STONE HARBOR – The Borough Council has tabled a resolution supporting feasibility studies of a stormwater utility, the creation of which is viewed as one way for the borough to fund flood mitigation efforts and ease the pressure on its budget.
The reason council member Victor Foschini gave for the tabling, which happened at the council’s Sept. 17 meeting, was the absence of council member Frank Dallahan.
When on Sept. 3 Mayor Judith Davies-Dunhour asked council members if they were ready to vote to move ahead with the studies at the next meeting, there was no dissent. Why the absence of Dallahan on Sept. 17 was cause to table the resolution was not clear.
Stone Harbor has long considered the potential benefits of a stormwater utility as an answer to how the borough will fund flood mitigation efforts. The utility would be a separate and self-financing entity of municipal government that could provide a stream of revenue for dealing with the negative impacts of stormwater runoff and for support of other projects.
The borough’s 2024 budget allocated $375,000 for the feasibility studies. The Stone Harbor Property Owners Association came out strongly in support of the studies.
The borough had previously applied for a state grant to fund such studies but failed to be selected. It appeared the governing body was set to embark on them with borough funding.
Then, in July, the council’s utilities committee recommended that the studies be postponed for a year.
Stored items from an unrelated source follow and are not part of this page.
Formula	Space group	System	Method	Remark	Result
Al7Ca3Mg2	-	(100) thin film, about 14 Å thick (on the ordered crystal's own axes), with Cd for the outermost Al	DFT (PBEsol)	-	calculated band gap E_g 0.0 eV
TaNbN2	P321	-	DFT (PBEsol)	-	DOS within ~0.4 eV of E_F 0.132 states/eV per atom
BaNi2SbSn	P4/nmm	neutral barium-site vacancy (V_Ba), 30-atom cell, from the pure elements	GAM	doubtful: it includes the strain energy of another functional's geometry	defect formation enthalpy ΔH_f 2.1 eV
AuBa2Cu	Amm2	(010) facet, 9.1 Å film	AM05	doubtful: it includes the strain energy of another functional's geometry	surface formation energy 0.8 J/m²
CoPtSi2	P21	(001) facet, 9.4 Å film	MACE-MPA-0 (machine-learned potential)	-	surface formation energy 1.3 J/m²
Al4Ge2LaNi	R-3m	(10-10) facet, 3.6 Å film	r2SCAN meta-GGA	-	surface formation energy 1.4 J/m²
AuBiSe3Sr	P21/m	neutral bismuth-site vacancy (V_Bi), 24-atom cell, from the pure elements	PET-MAD-S 1.6 (machine-learned potential)	-	defect formation enthalpy ΔH_f 2.4 eV
Zr2Pt2GaAl	P-6m2	neutral Al vacancy, 36-atom cell, from the pure elements	r2SCAN+SOC	doubtful: it includes the strain energy of another functional's geometry	defect formation enthalpy ΔH_f 2.4 eV
CdHg2S4Se6Zn7	Cm	-	DFT (PBEsol)	-	hole conductivity effective mass (directional harmonic mean) 0.233 m0; E_mix (ref. HgZn4S2Se3 and HgCd4S2Se3, both R3m) 6.508 meV atom⁻¹
Ag4GeSe8TiZn2	C2	-	DFT (PBEsol)	-	formation energy -0.4 eV per atom
BaP2RhRu	I-4m2	-	r2SCAN meta-GGA	-	average volume per atom 20 A^3/atom
Se2Ti3	I4/mmm	-	HSE06+D3(BJ)	-	calculated band gap E_g 0.0 eV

Council member Robin Casper, who chairs the committee, said the borough should see what other towns in the state are doing before embarking on something so new as a stormwater utility.
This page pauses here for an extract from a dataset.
Computed values

With r²SCAN+rVV10, we obtain for acetone adsorbed on Ru(0001), with a quarter layer of O in hcp hollows (2×2) (adsorbed without dissociation, 0.99/nm²) a d$_{min}$(O_ads-Ru_surf) of 2.11 Å, a largest adsorption-induced change in C-O bond length of 0.023 Å and a largest change in C–C bond distance upon adsorption of -0.021 Å.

Borough Administrator Manny Parada said that as of now only one municipality in the state, New Brunswick, has an active stormwater utility. Roughly 50 other New Jersey municipalities are doing the requisite studies and evaluating whether such a utility is useful in their circumstances.
But at the September meeting of the council, Parada gave a presentation that reignited the sense that moving ahead now with the studies rather than waiting a year was the most prudent approach.
The new variable was the arrival of a new chief financial officer, Cynthia Lindsay, who brought to public light the problem the borough has with the state appropriations cap, giving new appreciation to the way a stormwater utility can absorb certain expenses from an overburdened general budget.
By the end of the Sept. 3 meeting, the council appeared ready to approve moving forward with the studies, expected at the Sept. 17 meeting.